What needs to be done -> When a line below holds the string "slab", show that line.

Collected data entries:
━━━━━━━━━━━━━━━━━━━━━━━━━━━━━━

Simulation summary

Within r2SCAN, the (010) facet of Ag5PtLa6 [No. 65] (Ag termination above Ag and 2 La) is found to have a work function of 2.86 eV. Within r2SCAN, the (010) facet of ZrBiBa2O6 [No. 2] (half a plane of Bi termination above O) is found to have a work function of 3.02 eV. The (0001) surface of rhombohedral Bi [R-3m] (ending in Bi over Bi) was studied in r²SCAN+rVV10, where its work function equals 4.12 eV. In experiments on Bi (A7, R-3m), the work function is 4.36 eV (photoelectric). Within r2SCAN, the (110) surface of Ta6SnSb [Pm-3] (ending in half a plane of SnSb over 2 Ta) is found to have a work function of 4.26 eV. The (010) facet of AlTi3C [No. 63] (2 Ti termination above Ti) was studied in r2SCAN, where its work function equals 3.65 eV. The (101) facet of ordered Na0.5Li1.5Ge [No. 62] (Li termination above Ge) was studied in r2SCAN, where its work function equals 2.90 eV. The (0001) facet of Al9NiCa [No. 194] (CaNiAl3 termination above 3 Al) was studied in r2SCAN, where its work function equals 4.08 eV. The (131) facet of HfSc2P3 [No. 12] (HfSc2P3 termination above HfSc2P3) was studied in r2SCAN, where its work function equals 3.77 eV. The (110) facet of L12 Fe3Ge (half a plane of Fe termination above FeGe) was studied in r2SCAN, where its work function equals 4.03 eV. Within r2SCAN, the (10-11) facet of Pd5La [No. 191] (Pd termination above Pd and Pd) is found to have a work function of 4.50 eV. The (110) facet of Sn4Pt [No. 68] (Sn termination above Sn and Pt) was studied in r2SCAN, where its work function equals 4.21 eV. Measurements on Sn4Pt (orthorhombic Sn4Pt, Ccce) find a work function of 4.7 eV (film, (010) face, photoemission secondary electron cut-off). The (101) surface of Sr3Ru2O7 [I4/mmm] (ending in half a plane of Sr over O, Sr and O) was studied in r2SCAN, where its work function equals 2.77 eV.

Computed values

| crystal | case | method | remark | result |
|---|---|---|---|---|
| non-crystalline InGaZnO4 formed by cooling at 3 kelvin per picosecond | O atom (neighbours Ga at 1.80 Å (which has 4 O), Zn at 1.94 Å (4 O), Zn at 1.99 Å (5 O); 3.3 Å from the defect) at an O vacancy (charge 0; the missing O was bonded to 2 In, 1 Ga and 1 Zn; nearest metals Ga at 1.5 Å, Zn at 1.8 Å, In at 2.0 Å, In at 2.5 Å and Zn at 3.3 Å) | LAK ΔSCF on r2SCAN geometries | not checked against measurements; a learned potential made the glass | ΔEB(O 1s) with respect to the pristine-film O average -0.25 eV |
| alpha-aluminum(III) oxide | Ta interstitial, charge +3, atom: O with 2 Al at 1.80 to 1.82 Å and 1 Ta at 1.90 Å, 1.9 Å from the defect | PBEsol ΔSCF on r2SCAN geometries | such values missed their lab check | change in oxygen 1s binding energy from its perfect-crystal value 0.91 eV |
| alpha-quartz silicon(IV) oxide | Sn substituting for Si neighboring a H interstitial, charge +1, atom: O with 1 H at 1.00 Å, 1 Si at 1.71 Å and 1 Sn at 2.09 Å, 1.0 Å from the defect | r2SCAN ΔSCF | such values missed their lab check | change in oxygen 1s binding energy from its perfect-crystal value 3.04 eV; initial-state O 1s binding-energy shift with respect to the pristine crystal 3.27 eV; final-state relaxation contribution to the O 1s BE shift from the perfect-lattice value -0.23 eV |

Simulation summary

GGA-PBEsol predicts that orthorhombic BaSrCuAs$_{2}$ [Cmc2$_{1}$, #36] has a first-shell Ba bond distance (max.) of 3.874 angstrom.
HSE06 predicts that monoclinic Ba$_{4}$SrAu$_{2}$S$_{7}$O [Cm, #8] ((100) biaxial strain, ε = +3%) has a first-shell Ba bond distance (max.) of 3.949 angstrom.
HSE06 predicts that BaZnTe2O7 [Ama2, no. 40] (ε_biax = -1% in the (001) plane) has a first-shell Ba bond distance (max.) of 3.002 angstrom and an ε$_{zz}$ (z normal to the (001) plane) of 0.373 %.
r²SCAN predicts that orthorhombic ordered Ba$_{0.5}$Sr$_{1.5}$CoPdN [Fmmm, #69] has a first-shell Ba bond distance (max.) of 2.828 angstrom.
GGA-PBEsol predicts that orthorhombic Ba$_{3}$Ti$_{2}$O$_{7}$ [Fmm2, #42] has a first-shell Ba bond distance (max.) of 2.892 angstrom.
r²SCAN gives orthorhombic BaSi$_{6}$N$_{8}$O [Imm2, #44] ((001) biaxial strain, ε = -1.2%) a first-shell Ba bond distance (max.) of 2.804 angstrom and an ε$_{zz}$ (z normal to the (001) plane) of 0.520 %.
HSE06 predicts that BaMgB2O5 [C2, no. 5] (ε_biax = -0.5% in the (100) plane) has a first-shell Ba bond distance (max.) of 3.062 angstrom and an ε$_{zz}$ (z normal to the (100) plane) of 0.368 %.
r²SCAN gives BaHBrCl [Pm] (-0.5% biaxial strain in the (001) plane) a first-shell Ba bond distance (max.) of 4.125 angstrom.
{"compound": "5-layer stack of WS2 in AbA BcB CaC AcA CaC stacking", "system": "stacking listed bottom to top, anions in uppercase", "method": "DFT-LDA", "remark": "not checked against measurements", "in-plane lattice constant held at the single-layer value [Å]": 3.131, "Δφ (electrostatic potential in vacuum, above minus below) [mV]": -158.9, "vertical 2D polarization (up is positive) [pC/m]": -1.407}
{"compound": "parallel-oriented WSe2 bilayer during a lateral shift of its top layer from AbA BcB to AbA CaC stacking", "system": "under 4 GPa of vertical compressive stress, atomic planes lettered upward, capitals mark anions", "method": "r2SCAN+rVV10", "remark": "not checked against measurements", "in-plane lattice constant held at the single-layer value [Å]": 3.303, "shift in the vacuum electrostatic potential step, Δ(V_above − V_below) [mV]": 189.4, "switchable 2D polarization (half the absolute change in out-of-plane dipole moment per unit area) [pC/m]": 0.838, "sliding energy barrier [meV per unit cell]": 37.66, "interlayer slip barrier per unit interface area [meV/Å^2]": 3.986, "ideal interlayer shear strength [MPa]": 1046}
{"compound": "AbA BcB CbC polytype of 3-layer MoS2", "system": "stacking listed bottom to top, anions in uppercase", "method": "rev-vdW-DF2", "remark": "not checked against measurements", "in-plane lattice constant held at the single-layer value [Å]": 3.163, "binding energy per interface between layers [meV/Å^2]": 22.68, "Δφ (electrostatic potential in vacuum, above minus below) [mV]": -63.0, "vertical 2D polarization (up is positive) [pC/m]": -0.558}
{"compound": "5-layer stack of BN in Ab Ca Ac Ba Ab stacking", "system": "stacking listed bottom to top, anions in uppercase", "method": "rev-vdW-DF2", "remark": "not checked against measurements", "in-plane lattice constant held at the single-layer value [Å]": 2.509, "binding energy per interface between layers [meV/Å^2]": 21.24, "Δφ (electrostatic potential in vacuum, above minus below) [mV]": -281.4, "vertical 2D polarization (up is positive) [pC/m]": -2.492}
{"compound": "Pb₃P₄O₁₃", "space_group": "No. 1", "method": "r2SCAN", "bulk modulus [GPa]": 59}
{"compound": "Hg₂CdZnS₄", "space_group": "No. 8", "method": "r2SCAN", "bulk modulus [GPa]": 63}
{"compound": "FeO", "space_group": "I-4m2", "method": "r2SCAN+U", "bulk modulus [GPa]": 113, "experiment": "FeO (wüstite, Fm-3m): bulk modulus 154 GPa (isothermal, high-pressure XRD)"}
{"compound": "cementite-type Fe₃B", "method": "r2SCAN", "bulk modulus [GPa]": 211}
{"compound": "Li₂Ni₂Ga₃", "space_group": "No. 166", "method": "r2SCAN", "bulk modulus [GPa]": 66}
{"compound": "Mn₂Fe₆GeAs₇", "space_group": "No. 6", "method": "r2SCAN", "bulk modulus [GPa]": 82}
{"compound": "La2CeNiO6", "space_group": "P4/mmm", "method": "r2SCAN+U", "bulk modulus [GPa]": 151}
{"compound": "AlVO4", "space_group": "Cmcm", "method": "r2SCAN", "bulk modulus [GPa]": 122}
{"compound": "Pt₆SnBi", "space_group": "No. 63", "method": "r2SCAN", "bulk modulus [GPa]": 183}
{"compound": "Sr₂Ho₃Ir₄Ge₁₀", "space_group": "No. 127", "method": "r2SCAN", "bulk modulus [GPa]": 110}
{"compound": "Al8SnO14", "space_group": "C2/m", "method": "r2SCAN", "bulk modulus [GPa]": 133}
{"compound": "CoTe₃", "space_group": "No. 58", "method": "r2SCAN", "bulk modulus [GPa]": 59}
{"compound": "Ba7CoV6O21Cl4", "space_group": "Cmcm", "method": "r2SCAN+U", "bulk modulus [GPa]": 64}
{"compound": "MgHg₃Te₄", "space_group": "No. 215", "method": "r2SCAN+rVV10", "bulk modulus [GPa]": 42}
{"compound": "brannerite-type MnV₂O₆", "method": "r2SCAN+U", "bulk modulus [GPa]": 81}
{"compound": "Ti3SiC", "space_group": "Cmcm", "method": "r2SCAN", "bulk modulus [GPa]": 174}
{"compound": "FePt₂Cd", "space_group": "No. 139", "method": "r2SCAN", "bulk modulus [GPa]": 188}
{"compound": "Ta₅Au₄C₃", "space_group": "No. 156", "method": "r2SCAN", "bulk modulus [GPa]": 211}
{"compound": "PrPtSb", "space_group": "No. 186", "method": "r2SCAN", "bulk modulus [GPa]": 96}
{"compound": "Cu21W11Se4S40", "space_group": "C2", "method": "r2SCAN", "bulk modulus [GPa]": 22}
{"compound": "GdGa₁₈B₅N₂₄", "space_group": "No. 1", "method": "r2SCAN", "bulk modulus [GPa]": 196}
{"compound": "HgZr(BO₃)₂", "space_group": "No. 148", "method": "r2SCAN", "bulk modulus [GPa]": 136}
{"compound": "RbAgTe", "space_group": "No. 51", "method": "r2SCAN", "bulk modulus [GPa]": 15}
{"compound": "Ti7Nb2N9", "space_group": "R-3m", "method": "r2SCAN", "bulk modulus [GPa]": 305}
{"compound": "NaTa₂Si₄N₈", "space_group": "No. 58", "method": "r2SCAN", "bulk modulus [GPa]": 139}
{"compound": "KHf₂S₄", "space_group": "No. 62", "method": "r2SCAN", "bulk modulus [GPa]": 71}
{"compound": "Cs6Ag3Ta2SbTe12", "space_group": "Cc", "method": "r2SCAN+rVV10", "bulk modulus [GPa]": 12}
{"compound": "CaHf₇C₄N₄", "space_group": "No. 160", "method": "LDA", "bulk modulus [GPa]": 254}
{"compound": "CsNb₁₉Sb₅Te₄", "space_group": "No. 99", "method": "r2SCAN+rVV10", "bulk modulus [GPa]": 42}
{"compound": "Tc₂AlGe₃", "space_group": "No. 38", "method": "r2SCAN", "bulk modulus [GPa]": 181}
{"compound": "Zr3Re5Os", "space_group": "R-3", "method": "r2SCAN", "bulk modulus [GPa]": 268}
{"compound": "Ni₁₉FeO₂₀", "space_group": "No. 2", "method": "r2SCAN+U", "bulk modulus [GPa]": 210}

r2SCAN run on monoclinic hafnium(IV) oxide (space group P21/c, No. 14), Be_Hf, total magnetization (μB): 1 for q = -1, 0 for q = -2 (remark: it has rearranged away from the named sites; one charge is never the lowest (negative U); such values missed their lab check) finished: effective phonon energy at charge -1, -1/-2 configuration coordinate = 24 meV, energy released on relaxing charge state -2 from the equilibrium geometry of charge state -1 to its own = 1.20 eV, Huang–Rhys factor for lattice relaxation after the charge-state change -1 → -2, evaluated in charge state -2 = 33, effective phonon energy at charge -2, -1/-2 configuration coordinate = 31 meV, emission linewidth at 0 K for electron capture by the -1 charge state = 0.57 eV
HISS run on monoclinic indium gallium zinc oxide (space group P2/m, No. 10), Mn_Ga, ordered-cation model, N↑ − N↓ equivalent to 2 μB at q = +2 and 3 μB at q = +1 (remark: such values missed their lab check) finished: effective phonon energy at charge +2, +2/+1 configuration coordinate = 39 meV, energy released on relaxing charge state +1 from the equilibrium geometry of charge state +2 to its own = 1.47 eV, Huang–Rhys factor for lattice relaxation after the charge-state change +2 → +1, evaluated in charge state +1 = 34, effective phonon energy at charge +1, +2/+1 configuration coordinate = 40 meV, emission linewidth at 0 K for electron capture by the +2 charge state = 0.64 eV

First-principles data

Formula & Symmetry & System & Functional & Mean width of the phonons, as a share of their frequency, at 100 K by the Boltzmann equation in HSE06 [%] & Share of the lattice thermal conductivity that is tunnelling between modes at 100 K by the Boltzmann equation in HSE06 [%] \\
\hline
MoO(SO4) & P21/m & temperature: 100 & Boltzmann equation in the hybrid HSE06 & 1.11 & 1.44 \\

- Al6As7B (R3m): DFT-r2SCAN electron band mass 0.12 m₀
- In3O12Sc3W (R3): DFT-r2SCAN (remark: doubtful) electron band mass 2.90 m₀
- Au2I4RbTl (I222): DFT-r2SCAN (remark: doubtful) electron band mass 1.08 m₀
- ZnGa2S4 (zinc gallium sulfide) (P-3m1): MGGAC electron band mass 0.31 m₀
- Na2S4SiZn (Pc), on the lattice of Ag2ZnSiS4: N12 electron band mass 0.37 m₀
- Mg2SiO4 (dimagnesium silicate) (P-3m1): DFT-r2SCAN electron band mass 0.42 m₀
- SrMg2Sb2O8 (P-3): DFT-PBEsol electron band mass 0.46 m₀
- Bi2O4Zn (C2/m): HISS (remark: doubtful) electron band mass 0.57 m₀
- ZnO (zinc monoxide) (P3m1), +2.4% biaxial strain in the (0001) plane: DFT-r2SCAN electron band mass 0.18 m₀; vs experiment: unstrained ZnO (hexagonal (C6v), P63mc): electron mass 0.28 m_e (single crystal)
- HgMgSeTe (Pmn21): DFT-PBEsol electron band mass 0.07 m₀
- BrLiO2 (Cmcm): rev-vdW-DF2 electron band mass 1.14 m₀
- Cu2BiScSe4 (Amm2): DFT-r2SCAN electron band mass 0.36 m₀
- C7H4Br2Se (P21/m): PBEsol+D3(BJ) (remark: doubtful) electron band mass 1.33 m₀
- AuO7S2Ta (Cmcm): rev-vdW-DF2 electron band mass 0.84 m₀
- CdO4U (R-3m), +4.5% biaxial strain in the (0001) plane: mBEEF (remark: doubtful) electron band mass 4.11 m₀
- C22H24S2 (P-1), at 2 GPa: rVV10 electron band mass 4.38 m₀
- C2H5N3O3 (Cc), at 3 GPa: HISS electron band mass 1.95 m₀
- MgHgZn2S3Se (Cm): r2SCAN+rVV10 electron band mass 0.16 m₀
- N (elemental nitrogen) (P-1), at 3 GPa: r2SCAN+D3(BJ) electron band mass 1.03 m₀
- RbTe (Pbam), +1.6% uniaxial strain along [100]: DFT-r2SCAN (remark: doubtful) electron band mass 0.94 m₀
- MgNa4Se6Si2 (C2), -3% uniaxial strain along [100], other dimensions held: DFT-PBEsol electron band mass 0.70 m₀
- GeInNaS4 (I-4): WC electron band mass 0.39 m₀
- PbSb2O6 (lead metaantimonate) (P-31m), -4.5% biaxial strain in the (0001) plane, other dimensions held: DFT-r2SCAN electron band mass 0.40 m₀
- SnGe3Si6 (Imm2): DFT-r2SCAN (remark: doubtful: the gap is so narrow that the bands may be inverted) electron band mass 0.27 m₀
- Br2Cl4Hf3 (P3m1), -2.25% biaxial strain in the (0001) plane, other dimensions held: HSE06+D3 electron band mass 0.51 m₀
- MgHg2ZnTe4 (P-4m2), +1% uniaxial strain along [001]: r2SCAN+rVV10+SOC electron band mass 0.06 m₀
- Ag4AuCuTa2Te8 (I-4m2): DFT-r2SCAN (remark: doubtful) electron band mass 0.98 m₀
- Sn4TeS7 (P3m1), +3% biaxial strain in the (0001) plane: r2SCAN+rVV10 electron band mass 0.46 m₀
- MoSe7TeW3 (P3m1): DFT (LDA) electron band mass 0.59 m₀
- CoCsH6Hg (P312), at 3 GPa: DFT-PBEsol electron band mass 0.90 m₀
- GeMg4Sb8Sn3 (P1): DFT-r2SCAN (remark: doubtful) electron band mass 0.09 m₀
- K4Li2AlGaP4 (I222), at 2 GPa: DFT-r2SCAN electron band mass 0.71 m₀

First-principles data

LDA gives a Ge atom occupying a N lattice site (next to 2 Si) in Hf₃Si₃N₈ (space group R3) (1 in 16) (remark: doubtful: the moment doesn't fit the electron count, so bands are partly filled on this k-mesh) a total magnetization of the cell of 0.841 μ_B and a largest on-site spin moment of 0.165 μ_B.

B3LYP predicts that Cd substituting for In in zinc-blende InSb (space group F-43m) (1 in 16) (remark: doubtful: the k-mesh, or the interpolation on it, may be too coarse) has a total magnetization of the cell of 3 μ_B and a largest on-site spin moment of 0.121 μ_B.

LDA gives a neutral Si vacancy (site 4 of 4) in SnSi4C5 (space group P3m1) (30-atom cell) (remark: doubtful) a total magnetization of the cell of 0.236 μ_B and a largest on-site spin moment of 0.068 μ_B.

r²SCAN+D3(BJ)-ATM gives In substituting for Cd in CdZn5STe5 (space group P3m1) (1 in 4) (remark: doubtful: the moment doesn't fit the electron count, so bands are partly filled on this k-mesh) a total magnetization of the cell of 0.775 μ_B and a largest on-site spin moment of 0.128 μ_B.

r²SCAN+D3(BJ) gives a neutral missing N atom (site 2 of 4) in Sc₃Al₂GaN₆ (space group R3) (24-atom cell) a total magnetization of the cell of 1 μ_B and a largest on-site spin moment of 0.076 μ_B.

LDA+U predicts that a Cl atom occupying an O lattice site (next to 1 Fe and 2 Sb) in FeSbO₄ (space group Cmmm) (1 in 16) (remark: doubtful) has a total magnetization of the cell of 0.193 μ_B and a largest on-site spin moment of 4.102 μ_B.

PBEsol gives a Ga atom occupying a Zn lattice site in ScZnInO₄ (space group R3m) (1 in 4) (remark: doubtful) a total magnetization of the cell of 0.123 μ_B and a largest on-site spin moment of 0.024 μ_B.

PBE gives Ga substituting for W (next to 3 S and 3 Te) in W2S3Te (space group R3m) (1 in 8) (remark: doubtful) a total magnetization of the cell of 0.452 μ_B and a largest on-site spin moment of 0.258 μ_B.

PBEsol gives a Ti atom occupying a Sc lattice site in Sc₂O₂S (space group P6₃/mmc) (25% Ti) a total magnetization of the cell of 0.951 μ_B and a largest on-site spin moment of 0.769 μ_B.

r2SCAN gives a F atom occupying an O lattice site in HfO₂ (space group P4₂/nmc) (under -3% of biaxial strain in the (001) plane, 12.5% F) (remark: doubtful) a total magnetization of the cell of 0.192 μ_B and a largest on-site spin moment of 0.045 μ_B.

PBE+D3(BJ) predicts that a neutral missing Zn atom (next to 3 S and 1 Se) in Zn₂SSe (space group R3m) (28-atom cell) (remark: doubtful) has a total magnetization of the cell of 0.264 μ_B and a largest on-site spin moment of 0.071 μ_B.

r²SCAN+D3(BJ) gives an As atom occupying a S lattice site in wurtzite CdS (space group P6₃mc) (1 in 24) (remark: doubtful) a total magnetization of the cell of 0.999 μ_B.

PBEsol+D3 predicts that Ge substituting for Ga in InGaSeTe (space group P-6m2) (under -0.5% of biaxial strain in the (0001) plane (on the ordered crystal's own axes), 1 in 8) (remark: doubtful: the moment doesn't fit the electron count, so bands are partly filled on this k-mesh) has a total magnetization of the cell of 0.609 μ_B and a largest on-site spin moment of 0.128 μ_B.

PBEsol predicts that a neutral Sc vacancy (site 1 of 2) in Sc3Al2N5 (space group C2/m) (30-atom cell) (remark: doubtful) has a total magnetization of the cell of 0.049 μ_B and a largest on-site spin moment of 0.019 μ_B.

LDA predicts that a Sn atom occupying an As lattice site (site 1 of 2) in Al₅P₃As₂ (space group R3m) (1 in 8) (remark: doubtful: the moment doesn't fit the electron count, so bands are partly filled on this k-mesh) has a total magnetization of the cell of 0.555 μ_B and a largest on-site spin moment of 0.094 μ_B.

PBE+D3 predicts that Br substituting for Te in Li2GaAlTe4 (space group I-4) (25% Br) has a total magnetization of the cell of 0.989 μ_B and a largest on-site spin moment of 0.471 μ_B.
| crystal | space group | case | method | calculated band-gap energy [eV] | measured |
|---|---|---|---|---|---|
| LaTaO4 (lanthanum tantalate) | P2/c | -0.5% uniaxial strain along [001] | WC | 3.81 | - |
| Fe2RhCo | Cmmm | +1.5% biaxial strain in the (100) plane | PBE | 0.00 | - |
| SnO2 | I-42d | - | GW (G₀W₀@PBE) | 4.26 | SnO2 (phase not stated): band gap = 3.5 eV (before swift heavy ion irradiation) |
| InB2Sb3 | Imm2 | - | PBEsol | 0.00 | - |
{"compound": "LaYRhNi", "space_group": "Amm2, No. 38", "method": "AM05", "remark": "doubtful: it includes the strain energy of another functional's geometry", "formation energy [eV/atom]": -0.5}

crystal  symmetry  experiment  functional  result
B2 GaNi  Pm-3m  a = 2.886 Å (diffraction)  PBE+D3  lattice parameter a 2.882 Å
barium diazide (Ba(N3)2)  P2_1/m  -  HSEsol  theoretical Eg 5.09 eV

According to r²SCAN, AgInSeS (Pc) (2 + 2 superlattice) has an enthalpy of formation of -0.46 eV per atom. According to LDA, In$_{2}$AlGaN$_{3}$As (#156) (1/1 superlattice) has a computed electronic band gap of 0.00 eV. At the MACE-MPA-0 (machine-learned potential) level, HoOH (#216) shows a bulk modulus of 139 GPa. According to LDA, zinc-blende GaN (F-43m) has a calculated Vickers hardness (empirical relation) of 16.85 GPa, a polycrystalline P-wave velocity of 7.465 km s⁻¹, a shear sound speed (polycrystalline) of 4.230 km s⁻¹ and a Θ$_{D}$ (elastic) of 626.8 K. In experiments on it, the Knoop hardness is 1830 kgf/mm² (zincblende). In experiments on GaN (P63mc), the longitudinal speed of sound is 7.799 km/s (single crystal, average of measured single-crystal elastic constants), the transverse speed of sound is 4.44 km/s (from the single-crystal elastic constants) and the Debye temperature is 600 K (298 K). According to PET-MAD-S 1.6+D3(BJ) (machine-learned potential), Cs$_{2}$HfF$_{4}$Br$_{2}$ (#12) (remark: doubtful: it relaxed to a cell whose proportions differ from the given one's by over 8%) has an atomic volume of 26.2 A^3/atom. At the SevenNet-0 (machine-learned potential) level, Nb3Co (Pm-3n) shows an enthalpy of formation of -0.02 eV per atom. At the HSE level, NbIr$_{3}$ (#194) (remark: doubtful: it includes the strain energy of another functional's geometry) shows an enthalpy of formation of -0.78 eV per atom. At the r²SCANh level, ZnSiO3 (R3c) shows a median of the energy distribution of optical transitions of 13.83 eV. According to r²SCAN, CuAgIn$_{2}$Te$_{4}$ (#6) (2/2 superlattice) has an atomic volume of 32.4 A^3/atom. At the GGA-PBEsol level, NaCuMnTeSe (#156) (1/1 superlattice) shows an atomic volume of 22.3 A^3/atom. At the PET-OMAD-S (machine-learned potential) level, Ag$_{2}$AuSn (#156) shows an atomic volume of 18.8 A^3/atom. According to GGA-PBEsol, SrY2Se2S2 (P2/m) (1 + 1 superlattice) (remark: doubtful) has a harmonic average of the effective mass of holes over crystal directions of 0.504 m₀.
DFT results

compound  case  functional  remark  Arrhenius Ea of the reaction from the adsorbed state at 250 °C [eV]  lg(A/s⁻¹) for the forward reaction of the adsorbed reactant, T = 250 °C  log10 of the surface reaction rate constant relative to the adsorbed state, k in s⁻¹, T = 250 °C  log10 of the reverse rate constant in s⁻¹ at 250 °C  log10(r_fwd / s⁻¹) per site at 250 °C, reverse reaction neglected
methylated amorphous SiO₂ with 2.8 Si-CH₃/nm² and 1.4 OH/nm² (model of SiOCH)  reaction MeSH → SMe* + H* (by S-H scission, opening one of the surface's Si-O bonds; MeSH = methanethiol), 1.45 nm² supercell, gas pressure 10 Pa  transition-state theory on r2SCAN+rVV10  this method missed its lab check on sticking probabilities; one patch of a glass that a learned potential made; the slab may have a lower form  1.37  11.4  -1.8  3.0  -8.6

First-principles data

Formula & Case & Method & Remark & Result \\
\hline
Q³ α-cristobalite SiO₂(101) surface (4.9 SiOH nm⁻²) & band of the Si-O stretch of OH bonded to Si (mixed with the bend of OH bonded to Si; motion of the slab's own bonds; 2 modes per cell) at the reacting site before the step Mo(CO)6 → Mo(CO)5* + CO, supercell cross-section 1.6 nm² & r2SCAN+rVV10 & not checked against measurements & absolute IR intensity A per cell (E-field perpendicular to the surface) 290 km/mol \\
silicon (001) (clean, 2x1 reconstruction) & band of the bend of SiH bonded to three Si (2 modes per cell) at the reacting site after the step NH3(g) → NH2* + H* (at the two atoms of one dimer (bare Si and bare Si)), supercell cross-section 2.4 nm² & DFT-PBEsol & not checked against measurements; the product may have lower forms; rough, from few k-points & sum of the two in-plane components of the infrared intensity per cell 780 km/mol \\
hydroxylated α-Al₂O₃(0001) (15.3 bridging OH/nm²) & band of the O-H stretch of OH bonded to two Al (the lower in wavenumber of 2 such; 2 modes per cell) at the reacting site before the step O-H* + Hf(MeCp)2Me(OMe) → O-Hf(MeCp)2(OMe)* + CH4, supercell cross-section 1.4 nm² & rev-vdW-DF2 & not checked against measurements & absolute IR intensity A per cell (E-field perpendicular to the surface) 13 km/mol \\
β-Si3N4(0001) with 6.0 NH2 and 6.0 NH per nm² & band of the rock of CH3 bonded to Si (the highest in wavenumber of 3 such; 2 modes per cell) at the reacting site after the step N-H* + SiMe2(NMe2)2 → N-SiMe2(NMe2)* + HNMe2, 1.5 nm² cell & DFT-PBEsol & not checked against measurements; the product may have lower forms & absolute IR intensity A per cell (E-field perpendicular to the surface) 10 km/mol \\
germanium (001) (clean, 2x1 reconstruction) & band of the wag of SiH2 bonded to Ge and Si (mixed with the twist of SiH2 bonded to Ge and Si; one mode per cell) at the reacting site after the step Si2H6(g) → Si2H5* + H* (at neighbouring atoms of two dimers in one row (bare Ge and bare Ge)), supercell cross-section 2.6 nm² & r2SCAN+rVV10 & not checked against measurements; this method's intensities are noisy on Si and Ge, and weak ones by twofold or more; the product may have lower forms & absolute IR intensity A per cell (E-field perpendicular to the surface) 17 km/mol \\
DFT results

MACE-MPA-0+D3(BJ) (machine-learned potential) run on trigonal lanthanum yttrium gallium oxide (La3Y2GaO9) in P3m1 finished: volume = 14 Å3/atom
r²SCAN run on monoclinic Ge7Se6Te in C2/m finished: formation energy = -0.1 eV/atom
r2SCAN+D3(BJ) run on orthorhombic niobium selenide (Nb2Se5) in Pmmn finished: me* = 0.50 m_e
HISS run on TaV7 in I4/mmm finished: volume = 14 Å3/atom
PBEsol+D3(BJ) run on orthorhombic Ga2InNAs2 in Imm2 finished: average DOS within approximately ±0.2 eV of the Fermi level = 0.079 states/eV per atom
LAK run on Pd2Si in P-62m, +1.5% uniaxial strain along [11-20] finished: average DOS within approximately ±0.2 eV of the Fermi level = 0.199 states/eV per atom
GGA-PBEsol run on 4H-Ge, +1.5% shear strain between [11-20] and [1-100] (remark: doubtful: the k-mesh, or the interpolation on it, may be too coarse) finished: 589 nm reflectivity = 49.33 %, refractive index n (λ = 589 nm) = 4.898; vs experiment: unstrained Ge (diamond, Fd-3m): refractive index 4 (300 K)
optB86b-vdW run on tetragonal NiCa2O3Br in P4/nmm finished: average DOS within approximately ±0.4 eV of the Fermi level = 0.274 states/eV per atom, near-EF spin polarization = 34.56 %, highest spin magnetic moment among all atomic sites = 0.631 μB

━━━━━━━━━━━━━━━━━━━━━━━━━━━━━━

Exercise result ->
methylated amorphous SiO₂ with 2.8 Si-CH₃/nm² and 1.4 OH/nm² (model of SiOCH)  reaction MeSH → SMe* + H* (by S-H scission, opening one of the surface's Si-O bonds; MeSH = methanethiol), 1.45 nm² supercell, gas pressure 10 Pa  transition-state theory on r2SCAN+rVV10  this method missed its lab check on sticking probabilities; one patch of a glass that a learned potential made; the slab may have a lower form  1.37  11.4  -1.8  3.0  -8.6
Q³ α-cristobalite SiO₂(101) surface (4.9 SiOH nm⁻²) & band of the Si-O stretch of OH bonded to Si (mixed with the bend of OH bonded to Si; motion of the slab's own bonds; 2 modes per cell) at the reacting site before the step Mo(CO)6 → Mo(CO)5* + CO, supercell cross-section 1.6 nm² & r2SCAN+rVV10 & not checked against measurements & absolute IR intensity A per cell (E-field perpendicular to the surface) 290 km/mol \\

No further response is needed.